De molinos, subastas y encantamientos / On windmills, auctions, and spells

By Juan Ángel Vela del Campo

(Article published in the newspaper El País, Madrid, February 17, 2000)


Contemporary Spanish opera will finally be able to present itself in our country on equal footing with traditional repertoire titles. At the Teatro Real and the Liceu, the most symbolic temples of lyric opera, two illustrious surnames steeped in history -Halffter (1930) and Turina (1952)- take Don Quixote as their muse and place on the table the limits and possibilities of new operas, here and now, to engage society in a direct dialogue. This time, they are not entering through the side doors but through the main one, with two heavyweight directors as allies: Herbert Wernicke for the Madrid production premiering next week, and the group La Fura dels Baus for the Catalan production in October, inaugurating the Liceu's second season since the fire.
This coincidence is significant in gauging how opera maintains its relevance, vitality, capacity to provoke, imagination, and ultimate meaning -a genre that is not currently in its golden age despite the stimulating works of Henze, Lachenmann, Berio, Ligeti, or Rihm, among others.
A protagonist in Sándor Márai's captivating novel The Last Meeting reflects: "Since music has no meaning that can be expressed in words, it likely has a more dangerous meaning, as it can make people understand each other". Cristóbal Halffter and José Luis Turina are well aware of this. Halffter speaks of utopia in reference to Don Quixote; Turina, of the symbiotic relationship between the myth and the music.

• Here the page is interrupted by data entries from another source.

First-principles data

Q: What does DFT-PBEsol give for Hf₄ZrRh (P4/mmm, No. 123) (uniaxial ε_[001] = +1%, ε_⊥ = 0)?
A: The average DOS within approximately ±0.2 eV of the Fermi level is 1.019 states/eV per atom, the strain-induced change in total energy is 0.648 meV per atom and the stress along the uniaxial loading direction (positive for tension) is 1.389 GPa.

Task: estimate the rVV10 result for LaCoGe (P4/nmm, No. 129) (-2.25% (001) biaxial strain, out-of-plane dimension fixed).
Answer: average DOS within approximately ±0.2 eV of the Fermi level 0.598 states/eV per atom, spin polarization around the Fermi energy 35.02 %, largest local magnetic moment (spin contribution) 0.462 Bohr magnetons and half-trace of the in-plane stress tensor (compression negative) -4.275 GPa

Task: estimate the DFT-PBEsol result for PdIn2F5 (P4/mmm) (+2% biaxial strain in the (001) plane).
Answer: average DOS within approximately ±0.2 eV of the Fermi level 0.068 states/eV per atom, strain-induced change in total energy 0.745 meV per atom and half-trace of the in-plane stress tensor (compression negative) 0.787 GPa

Q: What does WC give for ordered ZnSe₀.₅Te₀.₅ (Pmmn, No. 59)?
A: The average DOS within approximately ±0.2 eV of the Fermi level is 0.343 states/eV per atom.

Q: What does LAK give for NiAuSn₈ (C222, No. 21) (-3% (001) biaxial strain, out-of-plane dimension fixed)?
A: The average DOS within approximately ±0.2 eV of the Fermi level is 0.326 states/eV per atom.

Task: estimate the DFT-HSE06 result for Y2Ni5Si2 (P4/mmm).
Answer: average DOS within approximately ±0.2 eV of the Fermi level 0.349 states/eV per atom, shear modulus (VRH average) 52.22 GPa, isotropic Young's modulus in the Voigt–Reuss–Hill (VRH) scheme 138.2 GPa, elastic stiffness c11 183.8 GPa, elastic stiffness c12 86.79 GPa and elastic stiffness c13 115.2 GPa

Task: estimate the DFT-PBEsol result for YPd2Sb (Fm-3m).
Answer: average DOS within approximately ±0.2 eV of the Fermi level 0.304 states/eV per atom, average electron speed at the Fermi level 5.665 10⁵ m/s, elastic stiffness c11 113.4 GPa, elastic stiffness c12 125.6 GPa and elastic stiffness c44 42.28 GPa

Q: What does MS-PBEl give for TiTaCu₅Pt (Pmm2, No. 25) (-2.4% (001) biaxial strain)?
A: The average DOS within approximately ±0.2 eV of the Fermi level is 0.640 states/eV per atom.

The two will debate their motivations and solutions -by no means identical- at the Residencia de Estudiantes in a couple of weeks. It is precisely in their differing approaches that much of the appeal for the audience lies. Wouldn't it be possible for the Teatro Real and the Liceu to exchange these productions after their premieres?
Two Quixotes, two worldviews. For Halffter, Andrés Amorós has selected some of the most popular scenes from the novel, from the battle with the windmills to the protagonist's knighting, and has laid out a symbolic discourse that invites Cervantes himself into the ritual to explore the duality between the creator's nature and the culture of the literary character. Halffter's theories focus on the idea that the viewer already knows what they are seeing, making the music -not the words- the primary driver of the creative discourse.
For Turina, Justo Navarro emphasizes a futuristic component, a concept strongly linked to La Fura's spirit. The first act unfolds on the shores of Lake Geneva at an antiques auction where bidders compete for a 1605 edition of Don Quixote, set in an indeterminate future where books are rare and on the brink of extinction. The second act, in the garden of a Hong Kong skyscraper, plays with virtual reality and memory concentrators. In the third, the action focuses on a congress in honor of Don Quixote in Barcelona in 2004.
The Madrid Quixote emerged as a commission from the Teatro Real to Cristóbal Halffter, financed by Caja Duero. The Barcelona Quixote is an initiative of La Fura, which selected the composer and librettist before receiving the Liceu's invitation.
These challenges represent a significant leap forward in normalizing operatic creation in Spain without compromising quality. The fact that new operas by Luis de Pablo and Joan Guinjoan are scheduled for upcoming seasons at the Teatro Real and the Liceu guarantees continuity.
Bresson once remarked (his entire body of work is being revisited at the film library these days) that "sound cinema invented silence". A subtle paradox. What enchantments, inventions, paradoxes, and surprises will the new steps of Spanish opera bring? A fascinating question.